# WHAT IS BEING ASKED
Use the article on the Democratic debate to answer these questions.
(a) Who served as lead moderator of the debate?
(b) In which auditorium was the audience seated?
(c) What word used by Sanders to assess Bill Clinton's past behavior came up in Andrea Mitchell's question?

# SELECTED EXCERPT
┄┄┄┄┄┄┄┄┄┄
Inside the Democratic Debate: Hillary Clinton and Bernie Sanders Spar Over Wall Street, Health Care

January 17, 2016 8:23pm PT by Marisa Guthrie

Sanders points out that Clinton took $600,000 from Goldman Sachs last year.  Getty

Sanders points out that Clinton took $600,000 from Goldman Sachs last year.

It wasn’t the Republicans, who have provided much of the heat and dominated the news cycle during the 2016 nominating debates. (And it’s possible that NBC News may not get a chance to host a Republican debate, though network executives are hopeful.) But in NBC’s first debate of the season and the last one before the Iowa caucuses on Feb. 1, the Democrats were as animated as they have been all season thanks to Bernie Sanders’ ascending poll numbers in Iowa, where he’s pulled within the margin of error of national frontrunner Hillary Clinton.

Moderated by Nightly News anchor Lester Holt in his first go-around as lead debate moderator (Holt co-moderated a 2004 debate on MSNBC), much of Sunday night’s debate was dominated by domestic issues including gun violence in America. This, of course, gave Clinton a chance to attack Sanders as being soft on guns, a narrative that her campaign has been hammering in the days leading up to the face-off.

It was a resonant issue for the audience at Charleston, S.C.’s Gaillard Auditorium, which is directly across the street from Mother Emanuel, where last June a white gunman massacred nine African-American churchgoers at their Bible study class. But so was income inequality, health care and police violence.

The most heated exchanges between Sanders and Clinton were over Wall Street and the influence of money in politics and on the economy. A favorite Sanders theme, the Vermont senator pointed out that in 2015, Clinton was paid in excess of $600,000 in speaking fees by Goldman Sachs. Clinton did not deny the assertion and several fact-checking sites confirmed it.

When Sanders asserted that the American justice system imprisons “young people who smoke marijuana” while bankers walk free, he got perhaps his biggest applause of the night. And a shout-out from Dr. Cornel West:“Tell it, Bernie!”

The audience was chock-a-block with stalwarts of the Democratic party: Elijah Cummings, James Clyburn, Donna Brazile, Nancy Pelosi.

Holt and his co-moderator, Andrea Mitchell, succeeded in highlighting some of the differences between Sanders and Clinton, especially on health care and financial reform. But a question from Mitchell to Sanders about Sanders’ assessment of Bill Clinton’s past behavior as “deplorable” drew a sharp retort from Sanders.

“That question annoys me, Andrea,” said Sanders. “I’m going to focus on issues facing the American people, not Bill Clinton’s personal issues.”

The audience applauded. But Hillary Clinton also seemed to appreciate Sanders’ not taking the bait. When Holt cut to commercial, Clinton and Sanders shared a warm moment and exited the stage together.
┄┄┄┄┄┄┄┄┄┄
# DATA PROVIDED
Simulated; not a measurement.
{"material": "amorphous Si₀.₉Al₀.₁O₁.₄₂N₀.₃₅ on GaN", "family": "amorphous insulators on GaN and silicon carbide", "design": {"channel": "GaN", "host": "Si", "guest": "Al", "share": 0.1, "nitrogen": 0.2}, "what": "one periodic stack of amorphous Si₀.₉Al₀.₁O₁.₄₂N₀.₃₅ and GaN(0001), with two interfaces", "formula": "Al5Ga120H18N139O76Si44", "method": "Quenched from the melt with the learned potential PET-MAD, and partly relaxed in r²SCAN with the channel's inner planes held. The barriers use this stack's line-up, HSE06 edges for the channel, and dielectric-dependent PBE0 edges for the vibrating glass. The channel is two mirrored halves, whose backs are capped with hydrogen and face each other across a gap.", "check_against_measurements": {"summary": "Barriers for holes were compared with 18 photoemission values from three groups, mostly of simple oxides on GaN. A change of insulator within one group's values was 0.63 eV off, against 1.03 eV for predicting no change, but among the metal oxides alone it was hardly better than predicting no change. Barriers for electrons failed the same check (1.6 eV off, no better than no change), and oxynitrides, the interface's own dipole and the other properties are unchecked.", "properties": {"barrier for holes": {"bar": "missed, with an error in a change of 0.63 eV, where 0.5 was allowed and predicting no change gives 1.03", "least_change_taken_as_resolved": "0.65 eV"}}, "failed": {"barrier for electrons": "an error in a change of 1.63 eV, against a bar of 0.50 and 1.60 for predicting no change"}}, "known_limit": "Against 12 measured cases on GaN and SiC, ten of this method's conduction edges were within about 0.8 eV, as often high as low. MgO's was about 3 eV too low, and that of an oxide of Al and Ti 1.5 eV too high. So a change in the barrier for electrons between insulators was no better than predicting none.", "caveats": ["By our own rule, a cell is partly crystallised if its cations' strongest Bragg peak is over half a perfect crystal's. Glassy ones have 0.15 to 0.4 of it, and some lie between.", "The hybrid's gaps of these glasses can miss those of real films by about 2 eV either way. Silica's is 9.9 eV against a measured 8.9 (Afanas'ev and Stesmans, 2000), and MgO's barriers on GaN are 2.3 eV for holes and 0.1 for electrons, against a measured 1.2 and 2.8 (Supardan and colleagues, 2019)."], "against_photoemission": "This very pair wasn't compared. In the check's SiO₂ on GaN, the barrier for holes is within 0.1 eV of the median of 2 series of measurements (whose values span 1.2 eV). Nitrogen moves the valence edge, and this design may miss by another amount.", "quench_ps": 13.8, "partly_crystallised": false, "strongest_bragg_peak_of_the_cations": 0.189, "barriers_ev": {"electrons": 2.634, "holes": 1.417}, "r2scan_gap_at_one_k_point_ev": 0.443, "largest_force_left_ev_angstrom": 0.212, "structure_from_learned_potential": {"lattice_angstrom": [[9.567, 5.524, 0.0], [-9.567, 5.524, 0.0], [0.0, 0.0, 49.558]], "sites_fractional": [["Ga", 0.006, 0.4869, 0.5699], ["Ga", 0.1772, 0.8279, 0.5683], ["Ga", 0.0133, 0.9985, 0.5674], ["Ga", 0.1796, 0.3363, 0.5668], ["Ga", 0.3378, 0.6684, 0.5678], ["Ga", 0.3366, 0.1645, 0.5677], ["Ga", 0.5039, 0.5045, 0.5641], ["Ga", 0.674, 0.8338, 0.565], ["Ga", 0.5001, 0.0098, 0.5645], ["Ga", 0.6699, 0.337, 0.5642], ["Ga", 0.8408, 0.666, 0.569], ["Ga", 0.835, 0.169, 0.5636], ["N", 0.1659, 0.6571, 0.5544], ["N", 0.3317, 0.998, 0.5516], ["N", 0.1692, 0.1665, 0.5531], ["N", 0.3388, 0.5055, 0.5515], ["N", 0.5089, 0.8415, 0.5552], ["N", 0.503, 0.3344, 0.5537], ["N", 0.6776, 0.6713, 0.5532], ["N", 0.8415, 0.0015, 0.5551], ["N", 0.6734, 0.1728, 0.5514], ["N", 0.8423, 0.5005, 0.5553], ["N", 0.0067, 0.829, 0.5543], ["N", 0.0053, 0.3275, 0.5528], ["Ga", 0.1661, 0.6653, 0.5149], ["Ga", 0.3316, 0.9995, 0.5134], ["Ga", 0.1668, 0.1669, 0.5142], ["Ga", 0.333, 0.5006, 0.5133], ["Ga", 0.5001, 0.8337, 0.5142], ["Ga", 0.4991, 0.3324, 0.5138], ["Ga", 0.6687, 0.6671, 0.5137], ["Ga", 0.8356, 0.0005, 0.5139], ["Ga", 0.6672, 0.1674, 0.5126], ["Ga", 0.8362, 0.5013, 0.5147], ["Ga", 0.0014, 0.8324, 0.5148], ["Ga", 0.0019, 0.334, 0.5138], ["N", 0.0, 0.5, 0.5008], ["N", 0.1667, 0.8333, 0.5008], ["N", 0.0, 0.0, 0.5008], ["N", 0.1667, 0.3333, 0.5008], ["N", 0.3333, 0.6667, 0.5008], ["N", 0.3333, 0.1667, 0.5008], ["N", 0.5, 0.5, 0.5008], ["N", 0.6667, 0.8333, 0.5008], ["N", 0.5, 0.0, 0.5008], ["N", 0.6667, 0.3333, 0.5008], ["N", 0.8333, 0.6667, 0.5008], ["N", 0.8333, 0.1667, 0.5008], ["Ga", 0.0, 0.5, 0.4613], ["Ga", 0.1667, 0.8333, 0.4613], ["Ga", 0.0, 0.0, 0.4613], ["Ga", 0.1667, 0.3333, 0.4613], ["Ga", 0.3333, 0.6667, 0.4613], ["Ga", 0.3333, 0.1667, 0.4613], ["Ga", 0.5, 0.5, 0.4613], ["Ga", 0.6667, 0.8333, 0.4613], ["Ga", 0.5, 0.0, 0.4613], ["Ga", 0.6667, 0.3333, 0.4613], ["Ga", 0.8333, 0.6667, 0.4613], ["Ga", 0.8333, 0.1667, 0.4613], ["N", 0.1667, 0.6667, 0.4484], ["N", 0.3333, 1.0, 0.4484], ["N", 0.1667, 0.1667, 0.4484], ["N", 0.3333, 0.5, 0.4484], ["N", 0.5, 0.8333, 0.4484], ["N", 0.5, 0.3333, 0.4484], ["N", 0.6667, 0.6667, 0.4484], ["N", 0.8333, 1.0, 0.4484], ["N", 0.6667, 0.1667, 0.4484], ["N", 0.8333, 0.5, 0.4484], ["N", 0.0, 0.8333, 0.4484], ["N", 1.0, 0.3333, 0.4484], ["Ga", 0.1667, 0.6667, 0.4089], ["Ga", 0.3333, 1.0, 0.4089], ["Ga", 0.1667, 0.1667, 0.4089], ["Ga", 0.3333, 0.5, 0.4089], ["Ga", 0.5, 0.8333, 0.4089], ["Ga", 0.5, 0.3333, 0.4089], ["Ga", 0.6667, 0.6667, 0.4089], ["Ga", 0.8333, 1.0, 0.4089], ["Ga", 0.6667, 0.1667, 0.4089], ["Ga", 0.8333, 0.5, 0.4089], ["Ga", 0.0, 0.8333, 0.4089], ["Ga", 1.0, 0.3333, 0.4089], ["N", 0.0, 0.5, 0.396], ["N", 0.1667, 0.8333, 0.396], ["N", 0.0, 0.0, 0.396], ["N", 0.1667, 0.3333, 0.396], ["N", 0.3333, 0.6667, 0.396], ["N", 0.3333, 0.1667, 0.396], ["N", 0.5, 0.5, 0.396], ["N", 0.6667, 0.8333, 0.396], ["N", 0.5, 0.0, 0.396], ["N", 0.6667, 0.3333, 0.396], ["N", 0.8333, 0.6667, 0.396], ["N", 0.8333, 0.1667, 0.396], ["Ga", 0.0, 0.5, 0.3565], ["Ga", 0.1667, 0.8333, 0.3565], ["Ga", 0.0, 0.0, 0.3565], ["Ga", 0.1667, 0.3333, 0.3565], ["Ga", 0.3333, 0.6667, 0.3565], ["Ga", 0.3333, 0.1667, 0.3565], ["Ga", 0.5, 0.5, 0.3565], ["Ga", 0.6667, 0.8333, 0.3565], ["Ga", 0.5, 0.0, 0.3565], ["Ga", 0.6667, 0.3333, 0.3565], ["Ga", 0.8333, 0.6667, 0.3565], ["Ga", 0.8333, 0.1667, 0.3565], ["N", 0.1667, 0.6667, 0.3436], ["N", 0.3333, 1.0, 0.3436], ["N", 0.1667, 0.1667, 0.3436], ["N", 0.3333, 0.5, 0.3436], ["N", 0.5, 0.8333, 0.3436], ["N", 0.5, 0.3333, 0.3436], ["N", 0.6667, 0.6667, 0.3436], ["N", 0.8333, 1.0, 0.3436], ["N", 0.6667, 0.1667, 0.3436], ["N", 0.8333, 0.5, 0.3436], ["N", 0.0, 0.8333, 0.3436], ["N", 1.0, 0.3333, 0.3436], ["H", 0.3333, 1.0, 0.323], ["H", 0.1667, 0.1667, 0.323], ["H", 0.3333, 0.5, 0.323], ["H", 0.5, 0.8333, 0.323], ["H", 0.6667, 0.6667, 0.323], ["H", 0.6667, 0.1667, 0.323], ["H", 0.8333, 0.5, 0.323], ["H", 0.0, 0.8333, 0.323], ["H", 1.0, 0.3333, 0.323], ["Ga", 0.9962, 0.4994, 0.0018], ["Ga", 0.1703, 0.8342, 0.0019], ["Ga", 0.0033, 0.0014, 0.9975], ["Ga", 0.1652, 0.3305, 0.001], ["Ga", 0.3256, 0.6603, 0.9994], ["Ga", 0.3341, 0.1681, 0.9993], ["Ga", 0.5016, 0.5001, 0.002], ["Ga", 0.6644, 0.8293, 0.9998], ["Ga", 0.4956, 0.0031, 0.0018], ["Ga", 0.6675, 0.3336, 0.0026], ["Ga", 0.833, 0.6669, 0.9989], ["Ga", 0.8342, 0.1647, 0.9999], ["N", 0.1637, 0.6633, 0.0142], ["N", 0.3322, 0.0056, 0.0146], ["N", 0.1676, 0.1663, 0.0128], ["N", 0.3349, 0.4993, 0.0128], ["N", 0.4958, 0.8316, 0.0112], ["N", 0.5012, 0.334, 0.0134], ["N", 0.667, 0.6657, 0.0136], ["N", 0.8329, 0.9968, 0.0119], ["N", 0.67, 0.1685, 0.0142], ["N", 0.8301, 0.5014, 0.0142], ["N", 0.9997, 0.8327, 0.0117], ["N", 0.9986, 0.332, 0.013], ["Ga", 0.1665, 0.6663, 0.0529], ["Ga", 0.3333, 0.0014, 0.0531], ["Ga", 0.1668, 0.1659, 0.052], ["Ga", 0.3334, 0.5001, 0.0525], ["Ga", 0.4995, 0.8329, 0.0518], ["Ga", 0.4997, 0.3328, 0.0529], ["Ga", 0.6675, 0.6667, 0.0527], ["Ga", 0.8339, 0.9996, 0.0517], ["Ga", 0.6678, 0.1671, 0.053], ["Ga", 0.833, 0.5009, 0.053], ["Ga", 0.9997, 0.8335, 0.0517], ["Ga", 0.9995,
┄┄┄┄┄┄┄┄┄┄
# RESPONSE BELOW
(a) Lester Holt, the Nightly News anchor, served as lead moderator.
(b) The audience was seated in the Gaillard Auditorium in Charleston, S.C.
(c) The word was "deplorable."